SYNOPSIS
A feisty widowed single mom finds herself burdened with the full-time custody of her rambunctious 15-year-old ADHD son. As they try to make ends meet and struggle with their unpredictable ménage, Kyla, the peculiar, new girl across the street, offers her help. Together, they find a new sense of balance, and hope is regained.
DIRECTOR’S NOTE
Since my first film, I’ve talked a lot about love. I’ve talked about teenagehood, sequestration and transsexualism. I’ve talked about Jackson Pollock and the 90s, about alienation and homophobia. Boarding schools and the very French-Canadian word “special”, milking the cows, Stendhal’s crystallization and the Stockholm syndrome. I’ve talked some pretty salty slang and I’ve talked dirty too. I’ve talked in English, every once in a while, and I’ve talked through my hat one too many times Cause that’s the thing when you “talk” about things, I guess, is that there is always this almost unavoidable risk of talking shit.

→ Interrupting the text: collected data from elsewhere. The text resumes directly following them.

Q: What does r²SCAN give for Ba$_5$FSi$_3$ [No. 140]?
A: The bulk modulus B$_0$ is 30 GPa.

Task: estimate the r²SCAN result for Cu$_2$Sc$_8$Zn [No. 12].
Answer: ρλ along the worst axis 37.5 ×10⁻¹⁶ Ω m² and current spin polarization -2 %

Compound, Space group, Case, Functional, Remark, Result
Ti10FeCo, I4/mmm, -, r2SCAN meta-GGA, -, density of states N(E) averaged over approximately EF ± 0.4 eV 1.210 states/eV per atom
Hg3 S4 Se2 Zn3, P3m1, -, B3PW91, -, computed minimum vertical band gap 1.053 eV
Mg2 S1 Te1, Cm, -, WC, doubtful: it includes the strain energy of another functional's geometry, formation energy -1.07 eV per atom
Cu1 O6 Zn5, P3m1, -, r2SCAN meta-GGA, -, density of states N(E) averaged over approximately EF ± 0.4 eV 0.181 states/eV per atom; electron spin polarization in an energy window around EF -69.95 %; max. atomic spin moment ms 0.627 μB
Bi2SbGaS6, R3m, -, r2SCAN+D3(BJ), doubtful, conduction-band effective mass 0.33 mₑ
Co3 Pt1, I4/mmm, -1.5% uniaxial deformation along [001], AM05, -, net magnetic moment μ 1.41 μB/atom
Sc6SnGeO4, C2/m, -, HSE06 hybrid DFT, -, computed band-gap energy 0.00 eV
Ta5In11, P4mm, -, MACE-MPA-0 (machine-learned potential), without LO-TO splitting, highest-frequency Γ mode without LO–TO splitting 170 cm^-1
Simulation summary

1. SrPdF6 in R-3m: PBEsol formation enthalpy -2.34 eV atom⁻¹
2. Cu2Pt in Fd-3m: rMS-RPBEl formation enthalpy -0.03 eV atom⁻¹
3. TaRuAl in P-62m: SevenNet-0 (machine-learned potential) formation enthalpy -0.52 eV atom⁻¹
4. Mg2Ir3Zn3 in Amm2: PBEsol formation enthalpy -0.23 eV atom⁻¹
5. In2Ga2STeSe2 in Pm: r²SCAN+D3(BJ) formation enthalpy -0.60 eV atom⁻¹
6. Zr4N2TeSe in P-6m2: N12 formation enthalpy -1.32 eV atom⁻¹
7. Cu2NiSiSe4 in Fmm2: PBEsol formation enthalpy -0.24 eV atom⁻¹
8. ScZrTi2Bi2 in I4mm: PBEsol formation enthalpy -0.41 eV atom⁻¹
9. NbW2Ir3 in P4/mmm: PET-OMat-S (machine-learned potential) formation enthalpy -0.37 eV atom⁻¹
10. In2AlNAs2 in Cm: vdW-DF3-opt2 formation enthalpy -0.26 eV atom⁻¹
11. Cd2GeSiAs3P in P1: PET-OMAD-S (machine-learned potential) formation enthalpy -0.09 eV atom⁻¹
12. ordered Mg0.25Cd0.75Te in P3m1: r²SCAN formation enthalpy -0.69 eV atom⁻¹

First-principles data

## monoclinic ordered CdSe0.125S0.375Te0.5 (space group C2, no. 5)
PET-OMat-S (machine-learned potential) results
shear modulus (VRH average): 14.69 GPa
E_Hill: 39.40 GPa
ν (Hill average): 0.342
v_L (polycrystal): 3.412 km/s
polycrystalline shear wave velocity: 1.674 km/s
elastic Debye temperature θ_D: 177.4 K

## tetragonal GeLi2Se4Sr (space group I-42m, no. 121)
PBEsol results
elastic stiffness constant C33: 47.58 GPa
elastic stiffness constant C44: 19.77 GPa
ν (Hill average): 0.278
v_L (polycrystal): 3.832 km/s
polycrystalline shear wave velocity: 2.124 km/s
elastic Debye temperature θ_D: 245.5 K

## orthorhombic Nb2S8SnV (space group Pmm2, no. 25)
HSE06+D3(BJ) results
remark: doubtful: the cells may be in different spin or electronic states, so their differences needn't come from the stated change
average DOS within approximately ±0.4 eV of the Fermi level: 0.130 states/eV per atom
spin polarization near the Fermi level: -44.46 %

## orthorhombic C2H6Br5SeTa (space group Cmc21, no. 36)
MS1 results
harmonic average of the effective mass of holes over crystal directions: 2.239 m₀

## ScRh2PtB (space group P4/mmm)
PET-OMat-S (machine-learned potential) results
cell volume per atom: 14 Å³/atom

## cubic CdIn4La4Li3Mg4 (space group P-43m, no. 215)
GAM results
ΔH_f: -0.2 eV/atom

## rocksalt mercury(II) selenide, at 4.5 GPa
PBEsol results
cell volume per atom: 22 Å³/atom
lab value: HgSe (F-43m) at ambient pressure: volume = 27.98 Å³/atom (diffraction)

## monoclinic ordered K1.5Na0.5AuSb (space group Pm, no. 6)
PBEsol+D3 results
harmonic average of the effective mass of holes over crystal directions: 0.893 m₀

## trigonal Ir7Ni2Rh (space group P3m1, no. 156), +3% uniaxial strain along [0001]
HSE06 results
remark: doubtful: the average over energy may be far from the value at the Fermi level itself, and can even change the other way
average DOS within approximately ±0.2 eV of the Fermi level: 0.911 states/eV per atom

## tetragonal elemental sulfur (space group P42/mnm, no. 136), at 4 GPa
r²SCAN+D3(BJ) results
lattice parameter a: 5.187 angstrom
c: 2.951 angstrom
calculated density: 2.682 g/cm3
mean nearest-neighbour distance: 1.874 angstrom
average distance from the S site to its first coordination shell: 1.874 angstrom
lab value: S (rhombic α, Fddd) at ambient pressure: density = 2.07 g/cm³ (293 K)

## In5Ga3Te4Se4 (space group P3m1), at 4 GPa
r²SCAN+D3(BJ) results
cell volume per atom: 28 Å³/atom

## monoclinic Cd2S2Se3TeZn4 (space group Cm, no. 8), -2% uniaxial strain along [001]
Stillinger-Weber (force field) results
cell volume per atom: 24 Å³/atom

Simulation summary

SevenNet-l3i5 (machine-learned potential) predicts that the (0001) surface of Cu3Sn (P63/mmc) (4.3 Å film) has a surface energy of 0.83 J/m2.

SevenNet-0 (machine-learned potential) gives the (100) surface plane of Ge1 Sb1 Ti1 (P4/nmm) (slab thickness = 7.4 Å) a surface energy of 0.98 J/m2.

DFT-PBE predicts that the (10-10) surface plane of ordered Mg0.5Cd0.5Se (P63mc) (slab thickness = 7.5 Å) has a surface energy of 0.38 J/m2.

EAM (force field) predicts that the (10-11) surface plane of Fe1 Ni1 (R-3m) (slab thickness = 8.5 Å) has a surface energy of 1.74 J/m2.

DFT-PBEsol gives the (0001) surface of eta-TiNi3 (P63/mmc) (10.3 Å film) a surface energy of 2.44 J/m2.

DFT-PBEsol predicts that the (001) surface plane of Ba1 Mo1 S4 (I41/a) (slab thickness = 12.2 Å) has a surface energy of 0.18 J/m2.

DFT (LDA) predicts that the (010) surface plane of Cd1 Se1 Sn2 Te2 (P21/m) (slab thickness = 8.8 Å) (remark: doubtful: it includes the strain energy of another functional's geometry) has a surface energy of 0.34 J/m2.

DFT-PBE gives the (010) surface plane of ordered Zr0.5Hf0.5O2 (P21/m) (slab thickness = 6.9 Å) (remark: doubtful: it includes the strain energy of another functional's geometry) a surface energy of 1.16 J/m2.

{"formula": "W4BeB4", "sg": "Cmcm", "case": "(131) face", "xc": "DFT-r2SCAN", "work function [eV]": 4.77}
{"formula": "TiTaAuN", "sg": "R-3m", "xc": "DFT-r2SCAN", "formation energy [eV/atom]": -0.99}
{"formula": "Pd5Se4", "sg": "P21/c", "xc": "DFT-r2SCAN", "formation energy [eV/atom]": -0.33}
{"formula": "CdZn2F6", "sg": "P42/mnm", "xc": "DFT-r2SCAN", "electronic permittivity by r2SCAN": 2.43}
{"formula": "CsLa2AgSe4", "sg": "C2/m", "xc": "r2SCAN+rVV10", "computed band gap [eV]": 0.31}
{"formula": "FeIr", "sg": "Pm-3m", "xc": "DFT-r2SCAN", "bulk modulus [GPa]": 256}
{"formula": "KC6", "sg": "P63/mmc", "xc": "r2SCAN+rVV10", "volume [Å³/atom]": 12.0}
{"formula": "AgMgAlS3", "sg": "C2221", "case": "substitutional P impurity at the S site (P_S)", "xc": "r2SCAN, against HSE06's band edges", "defect's donor level, below the conduction-band bottom [eV]": 2.29, "dopant acceptor level above the valence-band top [eV]": 1.57, "defect's deepest level, from the nearer band edge [eV]": 1.23}
{"formula": "PdBi3", "sg": "Im-3", "case": "(100) surface, slab: large", "xc": "DFT-r2SCAN", "adsorption energy of H by r2SCAN [eV]": 0.21, "adsorption energy of CO by r2SCAN [eV]": -0.67, "adsorption energy of H less that of CO by r2SCAN [eV]": 0.89}
{"formula": "Cu5Sn4Sb2", "sg": "P-3m1", "xc": "DFT-r2SCAN", "magnetic moment [μB/atom]": 0.00}
{"formula": "PtTlPb", "sg": "F-43m", "case": "(110) face", "xc": "r2SCAN+rVV10", "surface energy [J/m2]": 0.77}
{"formula": "ordered Cd0.5Zn0.5Te", "sg": "R3m", "xc": "r2SCAN+rVV10, harmonic", "lowest optical phonon at Γ (negative if imaginary) by r2SCAN [cm⁻¹]": 33, "highest phonon at Γ without the LO shift by r2SCAN [cm⁻¹]": 176, "lowest phonon among the waves that double the cell (negative if imaginary) by r2SCAN [cm⁻¹]": 25, "most imaginary phonon (negative, or 0 if there is none) by r2SCAN [cm⁻¹]": 0, "top of the phonon spectrum by r2SCAN [cm⁻¹]": 195, "mean phonon frequency by r2SCAN [cm⁻¹]": 113}
{"formula": "KLi9Ba17Sc9Si18", "sg": "Pmm2", "xc": "r2SCAN+rVV10", "mean energy of a set of vacancies [eV]": 1.75}
{"formula": "RuBe2", "sg": "P-62m", "xc": "DFT-r2SCAN", "density [g/cm³]": 6.27, "energy above competing phases [meV/atom]": 449, "cohesive energy [eV/atom]": 4.61, "states at Fermi level [per eV per atom]": 0.46}
{"formula": "KLiSn2O2F6", "sg": "Pnma", "xc": "derived from HSE06, and from the study of self-trapping (r2SCAN, with the carrier's self-interaction removed), with any spin-orbit correction", "computed band gap, with any spin-orbit shift, less the depth of the self-trapped hole's level [eV]": 1.34}
{"formula": "Ni3RhTe8", "sg": "R-3", "xc": "DFT-r2SCAN", "bulk modulus [GPa]": 67}
{"formula": "Ca3Si2Se6", "sg": "C2/m", "case": "(001) face", "xc": "DFT-r2SCAN", "surface energy [J/m2]": 0.41}
{"formula": "selenium dioxide (SeO2)", "sg": "Pbcm", "xc": "DFT-r2SCAN", "formation energy [eV/atom]": -0.67, "expt.": "SeO2 (P42/mbc): formation enthalpy = -225.4 kJ/mol (298 K)"}
{"formula": "Hf5Ge4", "sg": "Pnma", "xc": "DFT-r2SCAN", "shear modulus [GPa]": 80, "Young's modulus [GPa]": 201}
{"formula": "Rb2LaTi2O6F", "sg": "I4/mmm", "xc": "DFT-HSE06", "computed least direct gap [eV]": 4.43, "computed band gap with spin-orbit coupling [eV]": 4.00, "density [g/cm³]": 5.02, "energy above competing phases [meV/atom]": 27}
{"formula": "PbSc2ZrS6", "sg": "C2/m", "xc": "r2SCAN+rVV10", "magnetic moment [μB/atom]": 0.00}
{"formula": "Zn3OF4", "sg": "Cmcm", "xc": "r2SCAN+rVV10", "volume [Å³/atom]": 12.2}
{"formula": "Nb4O9(O2)", "sg": "P1", "xc": "DFT-HSE06", "computed least direct gap [eV]": 3.76, "computed band gap with spin-orbit coupling [eV]": 3.59}
{"formula": "Mg2OS", "sg": "Pmmn", "case": "(001) face", "xc": "DFT-r2SCAN", "ionization potential [eV]": 5.45}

| compound | space group | case | functional | theoretical smallest direct gap [eV] | experimental value |
|---|---|---|---|---|---|
| H4NF | P63mc | -0.5% biaxial strain in the (0001) plane | HSE06@PBE | 8.516 | - |
| InGaAl2O6 | R3, No. 146 | external pressure of 6 GPa | HSE06@PBE | 5.076 | - |
| Ge<sub>2</sub>SiN<sub>4</sub> | Pm | +2% uniaxial strain along [010], other dimensions held | DFT-LDA | 2.975 | - |
| Li<sub>2</sub>O | Fm-3m | - | HSE06+D3(BJ) | 7.115 | - |
| wurtzite BeTe | - | - | GW (G₀W₀@PBE) | 3.815 | BeTe (F-43m): smallest direct gap 4.1 eV (298 K) |
| SnSiC2 | P63mc | -0.75% uniaxial strain along [11-20] | DFT (PBEsol) | 2.325 | - |
| zinc-blende Si<sub>0.5</sub>Ge<sub>0.5</sub> | F-43m | - | HSE06@PBE | 2.486 | - |
| Li<sub>4</sub>GeO<sub>4</sub> | Cmcm | - | HSE06 hybrid DFT | 6.126 | - |
| Cs2SnBrClI4 | I4mm | +3% biaxial strain in the (001) plane, other dimensions held | r2SCAN meta-GGA | 1.005 | - |
| In2YAlN4 | I-4 | - | HSE06 hybrid DFT | 2.632 | - |
| Ca<sub>4</sub>PBiO | I4mm | +1% biaxial strain in the (100) plane | HSE06@PBE | 1.996 | - |
| Mo2S3Se | P-3m1 | +2% biaxial strain in the (0001) plane | PBE+D3(BJ) | 1.367 | - |
| HfS<sub>2</sub> | P6<sub>3</sub>mc | - | PBE+D3(BJ) | 1.869 | - |
| ordered Sn<sub>0.5</sub>Ge<sub>0.5</sub>Te | Cm | +2.4% shear strain between [001] and [010] | GW (G₀W₀@PBE) | 0.380 | - |
| Sc<sub>4</sub>In<sub>4</sub>AlGaN<sub>10</sub> | Pm | - | HSEsol | 2.948 | - |
| ordered Hf<sub>0.25</sub>Zr<sub>0.75</sub>O<sub>2</sub> | P-4m2 | - | PBE0@PBE | 6.860 | - |
| LiMg<sub>6</sub>GaO<sub>8</sub> | P4/mmm | +2% uniaxial strain along [110] | MS2 | 3.007 | - |
| Al4O5 | Cmcm | at 5 GPa | DFT (PBEsol) | 0.989 | - |
| SnSiGe<sub>2</sub>O<sub>8</sub> | P-1 | - | r2SCAN meta-GGA | 2.108 | - |
| Sr<sub>2</sub>ZnTeO<sub>6</sub> | C2/m | - | HSE06@PBE | 3.370 | band gap 4.14 eV (powder, 298 K, diffuse reflectance) |
| WMoS4 | Pm | - | GW (G₀W₀@PBE) | 2.024 | Mo0.5W0.5S2 (alloy, 2H, P63/mmc): smallest direct gap 1.94 eV (80 K, reflectance spectroscopy) |
| RbZn2BO3H2 | R32 | - | HSE06@PBE | 5.855 | - |
| 6H-SiC | - | started as P63mc | GW (G₀W₀@PBE) | 4.082 | SiC (3C, F-43m): smallest direct gap 6.0 eV (298 K) |
| La2ScAlO6 | R-3 | +1.6% biaxial strain in the (0001) plane, other dimensions held | SCAN | 4.865 | - |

Simulation summary

formula, space group, case, theory, wire-grid polarizer extinction ratio at 450 nm [dB], wire-grid polarizer transmittance at 450 nm [%]
Zr2Ru3Sb2, "R3m, rhombohedral", "gap: HSE06, wavelength: 450, period: 100, width: 30, height: 150", "Meep, on r2SCAN with the gap of HSE06", 41.5, 68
DFT results

According to HSE06 on r²SCAN geometries, a Zn atom (bonded to 4 O; 3.44 Å from the defect) at interstitial H (charge -1; as H on metal; nearest metals Zn at 1.6 Å, Zn at 1.7 Å, In at 3.3 Å, Zn at 3.4 Å and Zn at 3.4 Å) in a-InGaZnO₄ at a low density of 5.24 g/cm³ (remark: such values missed their lab check; a learned potential made the glass; usually not the lowest form at this charge) has a ⁶⁷Zn quadrupole coupling constant (C_Q) of -19.0 MHz.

Computed values

With HSE06, we obtain for Mn3FeNi4 (P4/mmm) a net spin moment of 2.4 μB/atom.

Calculations on Fe2Pd5 (C2/c) (uniaxially strained by -1.6% along [010]) with PBEsol yield a net spin moment of 1.1 μB/atom.

Calculations on Sc3Mn2Pd (P4/mmm) (fixed Ti3Mn2Pd cell) with OFR2 yield a net spin moment of 0.4 μB/atom.

Calculations on Ca2CoCuO4 (Immm) (Immm ordered phase, 100% dissimilar pairs) with HSEsol yield a net spin moment of 0.4 μB/atom.

With r2SCAN, we obtain for Fe2Mn (C2/m) (+3% strain along [010], no Poisson relaxation) a net spin moment of 0.0 μB/atom.

With PBEsol, we obtain for Fe2Pt (C2/m) (under 9 GPa pressure) a net spin moment of 1.9 μB/atom.

Calculations on C14H24N2NiO15P4 (C2/c) (at 4 GPa) with LDA+U yield a net spin moment of 0.0 μB/atom.

Calculations on ZrCrAl6 (P4/mmm) with LDA (VWN) yield a net spin moment of 0.2 μB/atom.

With vdW-DF2, we obtain for Sr4CrFeO6 (C2/m) (uniaxially strained by +0.8% along [001]) a net spin moment of 0.2 μB/atom.

With PBEsol, we obtain for Ti2TaFe (I4/mmm) a net spin moment of 0.0 μB/atom.

Calculations on Na2FeH4 (I4/mmm) with optB86b-vdW (remark: doubtful) yield a net spin moment of 0.1 μB/atom.

With PBEsol, we obtain for ZrNi4Sb (F-43m) ((001) biaxial strain, ε∥ = +2.4%, ε⊥ = 0) a net spin moment of 0.2 μB/atom.

Calculations on MnI3 (P63/mcm) (spins 90° spiral) with rev-vdW-DF2 yield a net spin moment of 0.0 μB/atom.

Calculations on Y3CoScS7 (P63) (on the lattice of Y3CoAlS7) with PBEsol yield a net spin moment of 0.1 μB/atom.

With r2SCAN, we obtain for Ru3Co2Rh3 (Pmm2) a net spin moment of 0.6 μB/atom.

Calculations on CrPt3As2 (Ibam) with HSE06 (remark: not the ground state) yield a net spin moment of 0.5 μB/atom.

With r2SCAN, we obtain for MnCo2Ni (P4/mmm) (remark: doubtful: it relaxed to a cell whose proportions differ from the given one's by over 8%) a net spin moment of 2.0 μB/atom.

Calculations on Y2Co5As2 (P4/mmm) with PBEsol yield a net spin moment of 0.1 μB/atom.

With BEEF-vdW, we obtain for CsMnOSe (P4/nmm) (remark: not the ground state) a net spin moment of 1.0 μB/atom.

With r2SCAN, we obtain for MnCoPd2Ni2 (P2/m) (-0.75% uniaxial strain along [010]) a net spin moment of 1.3 μB/atom.

With r2SCAN+rVV10, we obtain for Pt10CoNi (P2/m) (remark: not the ground state) a net spin moment of 0.4 μB/atom.

Calculations on Ni8Zn (I4/mmm) (uniaxially strained by +2% along [110]) with LDA yield a net spin moment of 0.4 μB/atom.

With WC, we obtain for RhCo3Ag3Pt (P-4m2) a net spin moment of 0.8 μB/atom.

With BEEF-vdW, we obtain for Ti4Ir2Co4NiPtAl4 (I-42m) a net spin moment of 0.3 μB/atom.

Calculations on SbMnSe5 (P21/m) with rVV10 yield a net spin moment of 0.4 μB/atom.

Calculations on CaEuFe4Si4 (Cmmm) (biaxially strained by -2% in the (010) plane) with r2SCAN yield a net spin moment of 1.5 μB/atom.

Calculations on Mg2CoCu3O6 (Pm) (parallel (FM) spin order) with LDA yield a net spin moment of 0.0 μB/atom.

Calculations on TlNiInF6 (P312) with HSE06 yield a net spin moment of 0.2 μB/atom.

Calculations on W2Co3Cu (R-3m) (fixed Nb2Co3Cu cell) with HSE06 yield a net spin moment of 1.2 μB/atom.

Calculations on MnZnCd2In3 (C2/m) with SOGGA yield a net spin moment of 0.5 μB/atom.

With PBEsol, we obtain for Mn2CoIn (F-43m) (+3.6% biaxial strain in the (001) plane, other dimensions held) (remark: doubtful) a net spin moment of 0.4 μB/atom. Experimentally, unstrained Mn2CoIn (F-43m) has a saturation moment per atom of 0.475 μB (polycrystal, 5 K, SQUID).

With r2SCAN, we obtain for MgCu2-type PuNi2 a net spin moment of 1.7 μB/atom.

Computed values

At the DFT (r2SCAN) level, a neutral V_Zr center in ZrCo2Si2 (zirconium cobalt silicide) in I4/mmm, tetragonal (in the zirconium-rich limit) shows an E_form of 4.41 eV.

We ran HSE06 on ScGe2SbS5 (P3m1) and found that its computed band gap is 1.1 eV.
We ran PBE on Zr4Se3Te5 (Pm) (on the lattice of Mo4Se3Te5) and found that its computed band gap is 0.0 eV.
When Hf3TaNb2C6 (P-3m1) (+2.4% biaxial strain in the (11-20) plane, other dimensions held) is calculated with PBE, the computed band gap is 0.0 eV.
When ordered Al<sub>0.25</sub>In<sub>0.75</sub>Bi (P-43m) is calculated with HSEsol, the computed band gap is 0.0 eV.
When MgSnS<sub>2</sub> (P4mm) is calculated with rev-vdW-DF2, the computed band gap is 0.7 eV.
We ran PBE on SnSi2 (I41/amd) and found that its computed band gap is 0.0 eV.
When Nb (columbium) is calculated with LAK, the computed band gap is 0.0 eV. Experimentally, it has a band gap of 0 eV (a metal, no gap).
We ran GW (G0W0@PBE) on fluorite hafnium(IV) oxide and found that its computed band gap is 5.1 eV. When HfO2 (monoclinic, P21/c) is measured, the band gap is 5.8 eV.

## YSc4InN6 (space group No. 156)
rMS-RPBEl results
CBM effective mass: 0.36 m_0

DFT results

HSE06@PBE predicts that a sheet of GaSe (P-6m2) (4 layers) has a calculated bandgap energy of 1.78 eV. Experiment gives GaSe (single tetralayer (Se-Ga-Ga-Se), P-6m2) an optical gap of 3.3 eV (monolayer, cathodoluminescence). r²SCAN+rVV10 predicts that the (110) facet of TiZrCN (No. 123) (6.7 Å film) has a calculated bandgap energy of 0.00 eV. GGA-PBE gives the (101) facet of Ca3Cu2O4Cl2 (No. 139) (3.8 Å film) a calculated bandgap energy of 0.00 eV. Measurements on bulk Ca3Cu2O4Cl2 (I4/mmm) find a band gap of 1.4 eV (single crystal, 77 K, scanning tunnelling spectroscopy). GGA-PBE predicts that the (11-20) facet of Na3Cl2Br (No. 187) (6.0 Å film) has a calculated bandgap energy of 4.00 eV. r²SCAN predicts that the (110) facet of TiTaSi4 (titanium tantalum silicide) (No. 22) (6.2 Å film) has a calculated bandgap energy of 0.00 eV. optB88-vdW predicts that β-SrSi2 (I41/amd) has a calculated bandgap energy of 0.00 eV. When SrSi2 (P4332) is measured, the band gap is 0.04 eV (polycrystal, electrical transport). GGA-PBEsol predicts that the (010) facet of intermetallic PtCuSn2 (No. 58) (10.5 Å film) has a calculated bandgap energy of 0.00 eV. GGA-PBE predicts that the (100) facet of intermetallic NiFe (No. 12) (16.2 Å film) has a calculated bandgap energy of 0.00 eV. GGA-PBEsol gives a sheet of WMo2S6 (Cm) (1 layer) a calculated bandgap energy of 1.81 eV. vdW-DF2 gives La2Zn6Sn2Ge (lanthanum zinc tin germanide) (No. 38) a calculated bandgap energy of 0.00 eV. HSE gives BaTe2O6 (No. 63) a calculated bandgap energy of 3.21 eV. GGA-PBEsol predicts that bct Si (No. 139) has a calculated bandgap energy of 0.15 eV. When Si (phase not stated) is measured, the band gap is 1.17 eV (minimum gap). LDA predicts that a sheet of α-SnO (P4/nmm) (1 layer) has a calculated bandgap energy of 2.93 eV. Experiment gives SnO (P4/nmm) an optical gap of 4.2 eV (nanostructure, 1 layer, electron energy-loss onset). PBE0@PBE predicts that a sheet of Hf2Se3S (Cm) (3 layers) has a calculated bandgap energy of 1.87 eV. Experimentally, bulk Hf2Se3S (alloy, P-3m1) has a band gap of 1.35 eV (300 K, optical absorption edge). GGA-PBEsol gives Y6Cd2AlGaS14 (No. 143) a calculated bandgap energy of 2.10 eV. PBE+D3(BJ) predicts that the (010) facet of Al4P3As (No. 8) (9.8 Å film) has a calculated bandgap energy of 0.92 eV. GGA-PBEsol predicts that the (10-10) facet of intermetallic AuZn (No. 194) (3.4 Å film) has a calculated bandgap energy of 0.00 eV. Measurements on bulk AuZn (CsCl type, Pm-3m) find a band gap of 0 eV (a metal, no gap). r²SCAN predicts that the (010) surface of GeSc2SeTe3 (Imm2) (8.7 Å film) has a calculated bandgap energy of 0.44 eV. HSE06@PBE predicts that the (100) surface of Ga3P2As (I-4m2) (7.8 Å film) has a calculated bandgap energy of 1.74 eV. HSE06@PBE gives Cd6Te3S2Se (No. 8) a calculated bandgap energy of 1.24 eV. vdW-DF-cx gives wurtzite AlP (No. 186) a calculated bandgap energy of 1.91 eV. Experimentally, AlP (F-43m) has a band gap of 2.45 eV (300 K, indirect absorption edge). HSE predicts that the (001) surface of CdSbS2Cl (Pnma) (19.2 Å film) has a calculated bandgap energy of 1.64 eV. GGA-PBE predicts that the (110) facet of intermetallic TiTaRuCo (No. 99) (8.7 Å film) has a calculated bandgap energy of 0.00 eV. PW91 predicts that a 2D sheet of MgCdCl4 (magnesium cadmium chloride) has a calculated bandgap energy of 4.29 eV.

Which is why I always decided to stick to what I knew, or what was – more or less – close to my skin. Subjects I thought I thoroughly or sufficiently knew because I knew my own difference or the suburb I was brought up in. Or because I knew how vast my fear of others was, and still is. Because I knew the lies we tell ourselves when we live in secret, or the useless love we stubbornly give to time thieves. These are things I’ve come close enough to actually want to talk about them. But should there be one, just one subject I’d know more than any other, one that would unconditionally inspire me, and that I love above all, it certainly would be my mother. And when I say my mother, I think I mean THE mother at large, the figure she represents. Because it’s her I always come back to. It’s her I want to see winning the battle, her I want to invent problems to so she can have the credit of solving them all, her through whom I ask myself questions, her I want to hear shout out loud when we didn’t say a thing. It’s her I want to be right when we were wrong, it’s her, no matter what, who’ll have the last word.
Back in the days of I Killed My Mother, I felt like I wanted to punish my mom. Only five years have passed ever since, and I believe that, through Mommy, I’m now seeking her revenge. Don’t ask.